The European Parliament on Wednesday (3 February) adopted a number of recommendations – their red lines and blue lines – for the ongoing negotiations over the Trade in Services Agreement (TiSA).
Launched in 2013 by 23 WTO members (with the EU counting as one), and representing 70% of the international trade in services, the TiSA negotiations are seeking to reinforce international rules and open markets in the area of digital, financial and transport services, among others.
“The message is crystal clear. If the negotiators respect all our recommendations (blue lines and red lines), they will be engines for growth in Europe, sources of competitiveness for our firms and safety nets for European citizens,” declared Viviane Reding, the lead MEP, after the vote, held today during the plenary session.
The resolution was backed by 532 votes to 131, with 36 abstentions.
“I am proud to have gathered a large majority across the political spectrum with a view to drawing clear guidelines for the remaining negotiations,” Reding added. “TiSA is an opportunity for Europe to prosper within our borders and to be strong outside the EU.”
In a recent interview with EURACTIV, Reding insisted that TiSA was not about opening EU markets, as much as making others’ less closed.
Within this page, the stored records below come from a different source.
Sr4CaO5 (I4/m); r2SCAN; phononic thermal conductivity κph parallel to the crystallographic a axis at 300 K from the BTE at the r2SCAN level: 6.40 W/(m K); BTE-calculated b-direction phonon thermal conductivity κph at 300 K in r2SCAN: 6.40 W/(m K); c-axis phonon thermal conductivity κph at T = 300 K (Boltzmann transport equation, r²SCAN meta-GGA): 6.60 W/(m K); mean free path above which phonons carry half of the heat at 300 K (Boltzmann transport, r²SCAN): 76.8 nm; mean κ_lat at 300 K with no phonon–isotope scattering (r2SCAN phonon BTE): 6.48 W/(m K); Γ_4ph/Γ_total of heat-carrying phonons at 300 K (r2SCAN, BTE): 8.9 %
chalcopyrite LiGaTe2 (#122); r2SCAN+rVV10; phononic thermal conductivity κph parallel to the crystallographic a axis at 300 K from the BTE at the r2SCAN level: 5.28 W/(m K); BTE-calculated b-direction phonon thermal conductivity κph at 300 K in r2SCAN: 5.28 W/(m K); c-axis phonon thermal conductivity κph at T = 300 K (Boltzmann transport equation, r²SCAN meta-GGA): 7.19 W/(m K); mean free path above which phonons carry half of the heat at 300 K (Boltzmann transport, r²SCAN): 104.6 nm; mean κ_lat at 300 K with no phonon–isotope scattering (r2SCAN phonon BTE): 6.09 W/(m K); Γ_4ph/Γ_total of heat-carrying phonons at 300 K (r2SCAN, BTE): 20.0 %
MgBeTe2 (#122); r2SCAN+rVV10; phononic thermal conductivity κph parallel to the crystallographic a axis at 300 K from the BTE at the r2SCAN level: 15.97 W/(m K); BTE-calculated b-direction phonon thermal conductivity κph at 300 K in r2SCAN: 15.97 W/(m K); c-axis phonon thermal conductivity κph at T = 300 K (Boltzmann transport equation, r²SCAN meta-GGA): 14.19 W/(m K); mean free path above which phonons carry half of the heat at 300 K (Boltzmann transport, r²SCAN): 91.6 nm; mean κ_lat at 300 K with no phonon–isotope scattering (r2SCAN phonon BTE): 17.45 W/(m K); Γ_4ph/Γ_total of heat-carrying phonons at 300 K (r2SCAN, BTE): 13.7 %
LaGaSe2 (#6); r2SCAN+rVV10; phononic thermal conductivity κph parallel to the crystallographic a axis at 300 K from the BTE at the r2SCAN level: 3.47 W/(m K); BTE-calculated b-direction phonon thermal conductivity κph at 300 K in r2SCAN: 3.42 W/(m K); c-axis phonon thermal conductivity κph at T = 300 K (Boltzmann transport equation, r²SCAN meta-GGA): 3.96 W/(m K); mean free path above which phonons carry half of the heat at 300 K (Boltzmann transport, r²SCAN): 27.9 nm; mean κ_lat at 300 K with no phonon–isotope scattering (r2SCAN phonon BTE): 3.60 W/(m K); Γ_4ph/Γ_total of heat-carrying phonons at 300 K (r2SCAN, BTE): 5.8 %
scheelite LuVO4; r2SCAN; phononic thermal conductivity κph parallel to the crystallographic a axis at 300 K from the BTE at the r2SCAN level: 6.73 W/(m K); BTE-calculated b-direction phonon thermal conductivity κph at 300 K in r2SCAN: 6.73 W/(m K); c-axis phonon thermal conductivity κph at T = 300 K (Boltzmann transport equation, r²SCAN meta-GGA): 5.42 W/(m K); mean free path above which phonons carry half of the heat at 300 K (Boltzmann transport, r²SCAN): 34.2 nm; mean κ_lat at 300 K with no phonon–isotope scattering (r2SCAN phonon BTE): 6.30 W/(m K); Γ_4ph/Γ_total of heat-carrying phonons at 300 K (r2SCAN, BTE): 2.9 % [experimental value: LuVO4 (zircon type, I41/amd): thermal conductivity 7.96 W/(m K) (along a), thermal conductivity 9.77 W/(m K) (along c)]
Sr4Cu2O7 (P21/c); r2SCAN; phononic thermal conductivity κph parallel to the crystallographic a axis at 300 K from the BTE at the r2SCAN level: 4.54 W/(m K); BTE-calculated b-direction phonon thermal conductivity κph at 300 K in r2SCAN: 3.51 W/(m K); c-axis phonon thermal conductivity κph at T = 300 K (Boltzmann transport equation, r²SCAN meta-GGA): 3.79 W/(m K); mean free path above which phonons carry half of the heat at 300 K (Boltzmann transport, r²SCAN): 35.1 nm; mean κ_lat at 300 K with no phonon–isotope scattering (r2SCAN phonon BTE): 3.98 W/(m K); Γ_4ph/Γ_total of heat-carrying phonons at 300 K (r2SCAN, BTE): 6.4 %
Y6WO12 (#148); r2SCAN; phononic thermal conductivity κph parallel to the crystallographic a axis at 300 K from the BTE at the r2SCAN level: 4.09 W/(m K); BTE-calculated b-direction phonon thermal conductivity κph at 300 K in r2SCAN: 4.09 W/(m K); c-axis phonon thermal conductivity κph at T = 300 K (Boltzmann transport equation, r²SCAN meta-GGA): 5.41 W/(m K); mean free path above which phonons carry half of the heat at 300 K (Boltzmann transport, r²SCAN): 42.6 nm; mean κ_lat at 300 K with no phonon–isotope scattering (r2SCAN phonon BTE): 4.53 W/(m K); Γ_4ph/Γ_total of heat-carrying phonons at 300 K (r2SCAN, BTE): 8.1 %
BaMgO2 (#152); r2SCAN; phononic thermal conductivity κph parallel to the crystallographic a axis at 300 K from the BTE at the r2SCAN level: 4.19 W/(m K); BTE-calculated b-direction phonon thermal conductivity κph at 300 K in r2SCAN: 4.19 W/(m K); c-axis phonon thermal conductivity κph at T = 300 K (Boltzmann transport equation, r²SCAN meta-GGA): 4.40 W/(m K); mean free path above which phonons carry half of the heat at 300 K (Boltzmann transport, r²SCAN): 68.4 nm; mean κ_lat at 300 K with no phonon–isotope scattering (r2SCAN phonon BTE): 4.28 W/(m K); Γ_4ph/Γ_total of heat-carrying phonons at 300 K (r2SCAN, BTE): 7.1 %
First-principles data

## ordered In₀.₅Ga₀.₅As₀.₅Sb₀.₅ (space group Pmn2₁), Al replacing Ga (Al(Ga)), 1 in 8
HSE06 results
calculated gap between filled and empty levels: 0.158 eV

## In6GaP7 (space group Imm2), neutral P vacancy (site 1 of 4), 28-atom cell
HSE06 results
calculated gap between filled and empty levels: 0.000 eV

## Ge₁₁Si (space group P31m)
AM05 results
calculated gap between filled and empty levels: 0.000 eV

## Cd₉Se₃Te₅S (space group P3), far pair
LDA results
calculated gap between filled and empty levels: 0.104 eV

## In₅AlSb₆ (space group P3m1), S replacing Sb (S(Sb)) (site 4 of 6), 1 in 18
HSE06 results
calculated gap between filled and empty levels: 0.000 eV

## K2NiF4-type Sr₂TiO₄, Ru replacing Ti (Ru(Ti)), 1 in 5
HSE06 results
calculated gap between filled and empty levels: 2.006 eV
net spin moment of the cell: 2 μB
largest spin moment on one atom: 1.507 μB

## Ga7BAs4Sb4 (space group Amm2), Ge substituting for As (site 1 of 3), 12.5% Ge
GAM results
calculated gap between filled and empty levels: 0.000 eV

## TaP (space group I4₁md), Mo replacing Ta (Mo(Ta)), 1 in 18
PBEsol results
calculated gap between filled and empty levels: 0.000 eV

## Al3B5P5As3 (space group P3m1), Hg substituting for Al (site 2 of 3), 1 in 9
r2SCAN+D3(BJ) results
calculated gap between filled and empty levels: 0.000 eV

## Hg3Zn2Se5 (space group Cm)
revTPSS results
calculated gap between filled and empty levels: 0.062 eV

## PNF₂ (space group Cmc2₁), Ge replacing N (Ge(N)), 1 in 8
CAM-B3LYP results
calculated gap between filled and empty levels: 4.770 eV
net spin moment of the cell: 1 μB
largest spin moment on one atom: 0.326 μB

## Sr₃CuPtO₆ (space group C2/c), Cr replacing Pt (Cr(Pt)), 1 in 4
HSE06 results
remark: not the ground state
calculated gap between filled and empty levels: 2.304 eV
net spin moment of the cell: 6 μB
largest spin moment on one atom: 1.778 μB

## stannite-type Cu₂ZnGeTe₄, Co replacing Cu (Co(Cu)), 1 in 8
LDA results
remark: doubtful: the moment doesn't fit the electron count, so bands are partly filled on this k-mesh
calculated gap between filled and empty levels: 0.000 eV

## CaIn₂O₄ (space group Cmcm), neutral O vacancy defect (Vac(O)) (next to 2 Ca and 3 In), 28-atom cell
HSE06 results
calculated gap between filled and empty levels: 1.525 eV

## 1T-PtS2 (space group P-3m1), V substituting for Pt, 11.1% V
r2SCAN+D3(BJ)+SOC results
remark: doubtful: the moment doesn't fit the electron count, so bands are partly filled on this k-mesh
calculated gap between filled and empty levels: 0.000 eV

## ZnVO3 (space group Cmcm)
HSE06 results
calculated gap between filled and empty levels: 3.877 eV
largest spin moment on one atom: 0.797 μB

## B1 CdSe, Pb replacing Cd (Pb(Cd)), 1 in 16
HSE06 results
calculated gap between filled and empty levels: 0.000 eV

## Mg3Cd2ZnTe6 (space group P-4m2), Bi substituting for Te (site 2 of 3), 1 in 24
PBEsol results
calculated gap between filled and empty levels: 0.000 eV

## KAgRuCl₆ (space group P312), Se replacing Cl (Se(Cl)), 5.56% Se
HSE06 results
calculated gap between filled and empty levels: 0.846 eV
net spin moment of the cell: 5 μB
largest spin moment on one atom: 1.546 μB

## In₂Ga₃AlAs₆ (space group Pmm2)
PBEsol results
calculated gap between filled and empty levels: 0.162 eV

## TlCdSbBr₆ (space group P312), neutral Br vacancy defect (Vac(Br)), 27-atom cell
BLYP results
calculated gap between filled and empty levels: 0.646 eV

## In4Te2SeS (space group R3m), Si substituting for In (site 1 of 4), 1 in 16
vdW-DF3-opt2 results
calculated gap between filled and empty levels: 0.000 eV

## double perovskite Sr₂CoNbO₆ (space group Fm3̄m), neutral Nb-on-Co antisite (Nb(Co)), 40-atom cell
PBEsol results
calculated gap between filled and empty levels: 0.000 eV

## Rb₂FeSe₂O₆ (space group R3̄m)
HSE06 results
calculated gap between filled and empty levels: 3.918 eV
largest spin moment on one atom: 3.659 μB

## ordered W₀.₅Mo₀.₅SeTe (space group P3m1)
LDA results
calculated gap between filled and empty levels: 0.163 eV

## HgFeC₄N₄S₄ (space group I4̄)
HSE06 results
calculated gap between filled and empty levels: 2.401 eV
largest spin moment on one atom: 3.604 μB

## V₃Zn₂N (space group P4₁32), neutral O in an interstitial position (Oᵢ), 24-atom cell
LDA (VWN) results
calculated gap between filled and empty levels: 0.000 eV

## Ga₇As₄Sb₃ (space group P1), Se replacing Sb (Se(Sb)) (site 1 of 3), 1 in 6
HSE06 results
calculated gap between filled and empty levels: 0.000 eV

## CoAsO₄ (space group Pnc2), Sn replacing As (Sn(As)), 1 in 4
HSE06 results
calculated gap between filled and empty levels: 1.767 eV
net spin moment of the cell: 1 μB
largest spin moment on one atom: 0.829 μB

## ScAl₅N₆ (space group P3m1), neutral Al vacancy defect (Vac(Al)) (site 3 of 5), 48-atom cell
r2SCAN+D3(BJ) results
calculated gap between filled and empty levels: 0.704 eV

## wurtzite GaN, vanadium replacing Ga, 1 in 24
HSE06 results
calculated gap between filled and empty levels: 2.281 eV
net spin moment of the cell: 2 μB
largest spin moment on one atom: 1.614 μB

## CeIrSb (space group Pnma), Ge replacing Sb (Ge(Sb)), 1 in 8
r2SCAN+rVV10 results
calculated gap between filled and empty levels: 0.000 eV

Current rules governing trade in services are “grossly outdated, as there was virtually no internet trade when the last deal was agreed back in 1995”, said MEP Jude Kirton-Darling, Socialists & Democrats co-ordinator for the report.
As the status quo in not an option, a reform is the only way forward, said the British MEP, stressing the need to maintain workers’ rights to public services.
“TiSA can help close loopholes that are currently used to abuse workers and consumers, but the Commission needs to get it right and make this clear in the upcoming negotiations. With today’s vote, we’re giving a new mandate to the Commission. If it fails to respect it, then the European Parliament will have to consider rejecting the final outcome, ” Kirton-Darling added.
The sector greeted the report. “The report gives a strong political support to the Commission negotiators, which will help the EU in getting a strong deal with its TiSA partners,” said European Services Forum Chairman Sir Thomas Harris. “The industry will continue to closely monitor the negotiations and hopes for an ambitious conclusion by end 2016,” he noted.
The vote builds upon the Parliament’s adoption last July of a resolution calling on the Commission to fully exclude current and future public services from the Transatlantic Trade and Investment Partnership (TTIP) with the United States, regardless of how they are provided or funded. The resolution on TiSA goes further by requesting the European Commission to introduce a “gold standard” clause to exclude public services from the scope of trade agreements irrespective of how they are supplied.
The “gold standard” clause would considerably strengthen the protection of quality, accessible and affordable public services in EU trade agreements. The European Commission should now commit to changing its approach to public services not only in TiSA, but also in TTIP and future trade agreements, urged a number of NGOs and trade unions.